The MMR comes into force in April and requires firms to test affordability against five-year interest rate projections.
The FCA’s December board minutes, published last week, reveal the Bank of England’s FPC has recommended to the regulator that it require mortgage lenders to have regard to any of its future stress test recommendations over and above the MMR requirements.
The minutes say: “This would be discussed at the next board meeting in detail.”
Minutes of the FPC’s November meeting show it believes the MMR interest rate affordability test “might not always be sufficiently prudent.”
The minutes say: “The committee agreed it would be appropriate to take action now to introduce a policy tool that could be adjusted, if needed, to guide changes in the stress-test interest rate used in MMR affordability assessments.”

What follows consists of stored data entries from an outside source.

compound	space group	system	theory	remark	result	experiment
SrCaNBr	R-3m	-	r²SCAN	-	ε_s 13.2	-
Sr2Mg3AsP7	Cm	-	r²SCAN	-	ε_∞ (isotropic average) 9.490; zero-frequency electronic refractive index (directional average) 3.081	-
Al2Se5	I4/m	-	r²SCAN	-	elastic constant C13 14.65 GPa; elastic constant C33 97.80 GPa; elastic constant C44 21.80 GPa; Poisson's ratio (Hill) 0.129; polycrystalline longitudinal sound velocity 3.664 km s⁻¹; polycrystalline transverse sound velocity 2.392 km s⁻¹	-
AlTe	Fm-3m	-	WC	-	N(E) within ~0.2 eV of E_F 0.459 states/eV per atom; avg. Fermi velocity v_F 9.556 10⁵ m/s	-
Y4OS3	Cmmm	-	PBEsol	-	Hill-averaged shear modulus G_H 58.69 GPa; VRH-averaged elastic modulus E 149.5 GPa; Poisson's ratio (Hill) 0.273; polycrystalline longitudinal sound velocity 6.017 km s⁻¹; polycrystalline transverse sound velocity 3.360 km s⁻¹; Debye temperature from elastic constants 419.8 K	-
AlBrI2	P-1	-	rVV10	-	lowest optical-branch frequency at the BZ center (negative for an imaginary mode) 26.48 cm^-1	-
NiCuSb2	P-3m1	(11-20) in-plane biaxial strain of +1%	HSE06	-	lowest optical-branch frequency at the BZ center (negative for an imaginary mode) 105.8 cm^-1	-
Cu2Se	P43212	-	PBEsol	-	mean atomic volume 15.8 Å³/atom	Cu2Se (F-43m): volume 16.60 Å³/atom (diffraction)
Ga2AlN3	I-4m2	+0.8% [110] uniaxial strain	PBEsol	-	mean atomic volume 11.1 Å³/atom	-
RbNaOsO4	I-4	-	MACE-MPA-0 (machine-learned potential)	-	elastic constant C44 4.32 GPa; Poisson's ratio (Hill) 0.359; polycrystalline longitudinal sound velocity 3.000 km s⁻¹; polycrystalline transverse sound velocity 1.406 km s⁻¹; Debye temperature from elastic constants 167.8 K	-
LaCoSn5	P4/mmm	-	r²SCAN	without LO-TO splitting	top zone-centre optical mode 164 cm^-1	-
RbKMg2As2	P4mm	-	PET-OMat-S (machine-learned potential)	-	lowest optical-branch frequency at the BZ center (negative for an imaginary mode) 73.57 cm^-1	-
27R-SiC	R3m	+1.6% biaxial strain in the (0001) plane	PBEsol	-	mean atomic volume 10.6 Å³/atom	unstrained SiC (27-layer polytype, R3m): volume 10.34 Å³/atom (diffraction)
GeBi4Te7	P-3m1	-2.4% [11-20] uniaxial strain	GLLB-SC	-	calculated lowest direct bandgap 1.037 eV	unstrained GeBi4Te7 (layered, alternating Bi2Te3 quintuple and GeBi2Te4 septuple layers, PbBi4Te7 type, P-3m1): band gap 0.17 eV (single crystal, 23 K, ARPES)
Ag2TiCrS4	P2/m	-	r²SCAN	doubtful	ρ 4.705 g/cm^3; nearest-neighbor distance averaged over all atoms 2.387 Å; cell parameter a 6.014 Å; lattice constant b 3.491 Å; unit cell dimension c 7.694 Å; β angle of the conventional unit cell 104.1 degrees	-
HgInF5	Cmcm	-	r²SCAN	-	mean atomic volume 14.4 Å³/atom	-
LaH2Br	R-3m	-	PET-MAD-S 1.6+D3(BJ) (machine-learned potential)	-	mean atomic volume 18.5 Å³/atom	-
K2RbTlI4	P2/m	-	PBEsol	doubtful	directional harmonic mean hole mass ⟨1/m_h*⟩⁻¹ 1.977 mₑ	-
InSbSe3	Cmc21	+3% [100] uniaxial strain	r2SCAN+D4	-	strain energy E_s 5.012 meV per atom; uniaxial normal stress (compression negative) 1.935 GPa	-
NbNi4	I4/m	-	HSE06	-	mean atomic volume 11.7 Å³/atom	-
WPt2Ni2	C2/m	-	PBEsol	-	mean atomic volume 13.2 Å³/atom	-
Al5As4Sb	I-4	-	HSE06	-	calculated band gap E_g 1.99 eV	-
K2NaH3F6	C2/m	-	PET-MAD-S 1.6 (machine-learned potential)	-	mean atomic volume 14.9 Å³/atom	-
AgGaSTe	I212121	-	MACE-MPA-0 (machine-learned potential)	-	ΔH_f -0.37 eV atom⁻¹	-
Cu2GeCl6	R-3	-	PET-OMat-S+D3(BJ) (machine-learned potential)	without LO-TO splitting	top zone-centre optical mode 292 cm^-1	-
Hf2InN	R-3m	-	HSE03	-	mean atomic volume 16.8 Å³/atom	-
Hg3Cd2Se5	R3m	fixed Hg3Zn2Se5 cell	r2SCANh	-	calculated band gap E_g 0.43 eV	-
SiO2	C2221	-	PBEsol0	-	calculated lowest direct bandgap 8.230 eV	SiO2 (P42/mnm): optical gap 8.75 eV (single crystal, 290 K, optical absorption threshold)
AlGaP2O8	C2	-	r2SCAN0+SOC	-	calculated band gap E_g 8.13 eV	-
Sr2ZnCdO2Se2	Cm	fixed Sr2ZnCdO2Te2 cell	r2SCAN+D3(BJ)	-	calculated lowest direct bandgap 1.912 eV	-
Al3B2N5	R3m	-	PBEsol	-	lowest optical-branch frequency at the BZ center (negative for an imaginary mode) 130.9 cm^-1	-
Ti4WCo3	P4/mmm	-	EAM (force field)	-	bulk elastic modulus 146 GPa	-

The FPC minutes also note that according to FCA chief executive Martin Wheatley, it would be possible to introduce a rule shortly after the implementation of the MMR that meant any FPC recommendation on stress testing would come into effect with firms “in a timely manner”. The rule would need to be subject to a consultation.
Separately, the regulator plans to issue a discussion paper early this year relating to fairness in mortgage contracts.
From 26 April lenders will have to stress test borrowers’ affordability to take into account the impact of expected future interest rate increases with reference to market expectations over the next five years.
Under the MMR, lenders will have to stress borrowers against their existing SVR plus an additional percentage to take into account future base rate movements.
The FCA wants lenders to take into account market expectations of base rate movements in the first five years, with lenders’ SVR plus the forward sterling rate a suggested measure. Currently the forward sterling rate is over 3.5 per cent.
Lenders recently raised concerns that the measures could cause decline rates to rocket.